Defeat at the polls might not be the end of Corbyn’s leadership.

The latest polls suggest that Labour is headed for heavy defeat in the June general election. Usually a general election loss would be the trigger for a leader to quit: Michael Foot, Gordon Brown and Ed Miliband all stood down after their first defeat, although Neil Kinnock saw out two losses before resigning in 1992.

It’s possible, if unlikely, that Corbyn could become prime minister. If that prospect doesn’t materialise, however, the question is: will Corbyn follow the majority of his predecessors and resign, or will he hang on in office?

Will Corbyn stand down? The rules

There is no formal process for the parliamentary Labour party to oust its leader, as it discovered in the 2016 leadership challenge. Even after a majority of his MPs had voted no confidence in him, Corbyn stayed on, ultimately winning his second leadership contest after it was decided that the current leader should be automatically included on the ballot.

This year’s conference will vote on to reform the leadership selection process that would make it easier for a left-wing candidate to get on the ballot (nicknamed the “McDonnell amendment” by centrists): Corbyn could be waiting for this motion to pass before he resigns.

Will Corbyn stand down? The membership

Corbyn’s support in the membership is still strong. Without an equally compelling candidate to put before the party, Corbyn’s opponents in the PLP are unlikely to initiate another leadership battle they’re likely to lose.

That said, a general election loss could change that. Polling from March suggests that half of Labour members wanted Corbyn to stand down either immediately or before the general election.

Will Corbyn stand down? The rumours

Sources close to Corbyn have said that he might not stand down, even if he leads Labour to a crushing defeat this June. They mention Kinnock’s survival after the 1987 general election as a precedent (although at the 1987 election, Labour did gain seats).
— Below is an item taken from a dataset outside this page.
{"formula": "tetragonal Al₃Nb", "sg": "I4/mmm", "case": "stoichiometric crystal, D022 structure", "xc": "RPBE + transition-state theory with r²SCAN vibrations", "remark": "the same calculation in r2SCAN missed its lab check on diffusion in compounds; leaves out a mechanism that could be faster; a lower path may exist", "diffusion activation energy Q of Al in the c direction at 300 °C (net atomic transport, not tracer) [eV]": 2.92, "log10 of the mass-transport (non-tracer) diffusion coefficient of Al along the c axis in cm²/s at 100 °C": -40.2, "log10 of the mass-transport (non-tracer) diffusion coefficient of Al along the c axis in cm²/s at 300 °C": -26.4, "log10 of the mass-transport (non-tracer) diffusion coefficient of Al along the c axis in cm²/s at 400 °C": -22.6}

Will Corbyn stand down? The verdict

Given his struggles to manage his own MPs and the example of other leaders, it would be remarkable if Corbyn did not stand down should Labour lose the general election. However, staying on after a vote of no-confidence in 2016 was also remarkable, and the mooted changes to the leadership election process give him a reason to hold on until September in order to secure a left-wing succession.